Will the city get moving, or should we?
By Mike Greenberg
from the San Antonio Express News 1/24/98
One day late last year I received an e-mail message from an obviously embittered reader. He wrote, in part:
"Despite any efforts to implement light rail, save the symphony, promote rational planning and growth, etc., etc., etc., San Antonio is unlikely to become a substantially better place to live ..." .
"If living in a really good city is important to us, the most rational act we can take is to MOVE."
Although I have had similar thoughts on occasion, especially during the San Antonio Symphony's near-death experience last year, I didn't pay the message much heed. Not right away.
But I've been hearing the same sentiment more and more lately - a concern that our city's political and business leadership does not possess the will, the energy or the gumption to make San Antonio a "really good city."
Just the other evening, a highly successful, well-connected professional told me he thought San Antonio was "falling farther and farther behind" the other Texas cities. He likened the present to the 1930s, when our civic indifference lost the State Fair to Dallas.
In a sense, this perception of malaise comes at an odd time.
In 1997 the city adopted a master plan that represents a stunning reversal of past policy and could be sweeping in its benefits - if it is ever implemented.

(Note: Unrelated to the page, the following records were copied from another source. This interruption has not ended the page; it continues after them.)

# Learned estimates of DFT results for possibly hypothetical materials (not calculations)

Ca6Sn2PPbF3 (P-1), at 300 K by ML-r²SCAN -> κ-weighted median phonon speed 2.2 km/s
MgInGaS4 (I-4), at 300 K by ML-r²SCAN -> κ-weighted median phonon speed 2.4 km/s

A fitted model's guesses for possibly hypothetical materials.

ML-r²SCAN run on Ca14MoRh7N15 (Fmm2, No. 42) finished: heat of formation = -0.9 eV/atom
ML-r²SCAN run on BaYbTlS3 (C2/m) finished: heat of formation = -1.8 eV/atom
ML-r²SCAN run on Na2BaCuV2S8 (C2/c, No. 15) finished: heat of formation = -1.2 eV/atom
ML-r²SCAN run on Ba2Cu5In5 (Amm2, No. 38) finished: heat of formation = -0.2 eV/atom
ML-r2SCAN+rVV10 run on NdGaBi2 (I4122) finished: heat of formation = -0.6 eV/atom
ML-r2SCAN+rVV10 run on BiBr3 (bismuth(III) bromide) (C2/m, No. 12) finished: heat of formation = -0.8 eV/atom
ML-r²SCAN run on CaCu2Mn2 (I4/mmm, No. 139) finished: heat of formation = 0.0 eV/atom
ML-r²SCAN run on ZrCu6Pd5 (C2/m, No. 12) finished: heat of formation = -0.3 eV/atom
ML-r²SCAN run on Zr4V5Mo3 (P-6m2, No. 187) finished: heat of formation = 0.0 eV/atom
ML-r²SCAN run on SrNi2Al9 (I41/amd, No. 141) finished: heat of formation = -0.3 eV/atom
ML-r²SCAN run on PtCu2Al2 (C2/m, No. 12) finished: heat of formation = -0.5 eV/atom
ML-r2SCAN+rVV10 run on Ta3Nb3Tc3Ge8As19 (P-3) finished: heat of formation = -0.3 eV/atom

In3CuAs4P2Pd2Se18 (R-3) was studied in ML-r²SCAN, where its electronic permittivity equals 9.4.

The (110) facet of TaSmBa2O6 (Fm-3m) (from the bulk band edges) was studied in ML-r²SCAN (remark: 4f levels left out), where its ionization energy equals 5.73 eV.

ErLuTlCu3Se5 (Pc) was studied in ML-r²SCAN, where its hole mass equals 0.86 m_e.

Within ML-r2SCAN+rVV10, RbPd2Sb2 (C2/m) is found to have a shear modulus of 15.9 GPa.

Pnnm OsP2(010) on R-3m NaHoS2(10-11) was studied in ML-r2SCAN+rVV10 with HSE06 band edges (remark: 4f levels left out), where its valence offset (film less substrate) equals 0.71 eV.

Within ML-r²SCAN, La6RhIr2N (R3) is found to have a shear modulus of 17.8 GPa.

Within ML-HSE06+SOC, Al0.75Ga0.25Sb/InAs0.6875P0.3125 on InAs(001) (remark: this method failed a lab check) is found to have a hole barrier from the first layer into the second of 0.41 eV.

Within ML-r2SCAN+U, FeLaO4 (I41md) (remark: without LO-TO splitting) is found to have a highest zone-center phonon frequency of 702 cm-1.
{"compound": "orthorhombic Ba2OIF", "space_group": "Cmme", "method": "ML-r2SCAN+SOC", "spin-splitting coefficient αCB [eV Å]": 0.0000}
{"compound": "orthorhombic Ba4Sr3Hf2Al2S6O8", "space_group": "Pnnm", "system": "calculated at 300 K", "method": "ML-DFT (r2SCAN)", "constant-volume heat capacity [MJ/(m³ K)]": 1.78}
{"compound": "tetragonal LiCu2SbSe4", "space_group": "I-4", "method": "ML-HSE06+D3", "net spin moment [Bohr magnetons per atom]": 0.000}
{"compound": "monoclinic Ca5InSiB", "space_group": "Cm", "method": "ML-DFT (r2SCAN)", "atomic volume [Å3/atom]": 28.9}
{"compound": "tetragonal YCo2C2", "space_group": "I4/mmm", "method": "ML-DFT (r2SCAN)", "absorptive part of the interband relative permittivity at 3 eV": 10.1}
{"compound": "orthorhombic CaCu2Ga5", "space_group": "Immm", "method": "ML-DFT (r2SCAN)", "ρλ product along the least favorable axis [×10⁻¹⁶ Ω m²]": 18.0}
{"compound": "monoclinic LaCuMgSe3(001) slab", "space_group": "P21/m", "system": "from the bulk band edges", "method": "ML-DFT (r2SCAN)", "EA [eV]": 4.20}
{"compound": "tetragonal Nb2IrAuN", "space_group": "P4/mbm", "method": "ML-r2SCAN+rVV10", "longitudinal wave velocity [km/s]": 5.30}
{"compound": "HfSc3Zn2", "space_group": "C2/m", "method": "ML-DFT (r2SCAN)", "absorption cross section per unit volume of a small sphere in water from 700 to 1350 nm [μm²/μm³]": 5.73}
{"compound": "cubic Pr21Cu8C12Bi7", "space_group": "Fm-3m", "method": "ML-DFT (r2SCAN)", "550 nm reflectance [%]": 42.2}
{"compound": "monoclinic CsAgBe2Cl6", "space_group": "C2/c", "method": "ML-r2SCAN shifted to the HSE06 gap", "predicted excess of the optical onset over the energy gap [eV]": 0.670}
{"compound": "NaPClF3", "space_group": "P-1", "method": "ML-r2SCAN shifted to the HSE06 gap", "η_max of an ideal 0.5 μm thick solar cell (direct transitions only) [%]": 0.0}
{"compound": "monoclinic La2Cu3Ge2Au3", "space_group": "Cm", "method": "ML-DFT (r2SCAN)", "unscreened free-electron (Drude) plasma energy [eV]": 3.51}
{"compound": "FeMoO3", "space_group": "P-1", "method": "ML-r2SCAN+U", "energy offset ΔE to the next same-spin valence band [eV]": 0.057}
{"compound": "GaAs1−xPx (x = 0.75)/Al0.5Ga0.5As0.75P0.25 heterojunction, (001) orientation, at the in-plane lattice constant of GaSb", "method": "ML-HSE06+SOC", "predicted energy gap of the first layer [eV]": 0.338}
{"compound": "La2Mn3InSb2Pt3", "space_group": "I-42d", "method": "ML-DFT (r2SCAN)", "second-order elastic constant C66 [GPa]": 35.7}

San Antonio is finally talking seriously about rail transit and the urban neighborhoods that go with it - though, so far, it is just talk.
The business community rallied to save the symphony - though it is not certain that the symphony will survive the rescue, and the rest of the arts community remains as malnourished as ever.
We have splendidly renovated the Empire Theater - which now and then actually has a performance.
I think there has been an improvement in the level of discourse in recent years. More people understand what needs to happen in San Antonio and what makes a good city. But we have precious little to show for it.
As you may have noted from other stories in today's paper, I have been looking at what other cities have been doing.
I am envious of Salt Lake City's decision to adopt a small sales tax that provides $15 million a year to support the arts and the park system. I am envious of Portland's decision to create a great downtown and thriving, walkable neighborhoods - and then doing it.
Civic leadership, in those cities, was doing its job, applying imagination, energy and intelligence to the fundamentals. What has San Antonio's civic leadership been doing?
Well, our leadership wasted most of last year in a foolish quest for a national political convention - foolish in the belief that San Antonio ever had a chance of success, and even more foolish in the belief that success would have brought any lasting benefit.
Probably our leadership will waste most of this year in preoccupation with building an arena. When it is completed, maybe the Memphis Spurs will play an exhibition game there.
An arena can be a useful part of the mix of what makes a great city.
But arenas have little bearing on the daily lives of people or the stature of a city. When people talk about the wonders of Portland, the presence of an arena is never listed among its finest attributes.
The role of leadership is to work with the rest of us to craft a vision of the city we want to be, to lay out an agenda for change that is deep, that matters and that enlists the imagination and will of the community.
This will never be a good city until our leadership, and especially our business leadership, frees itself from enthrallment to trivialities.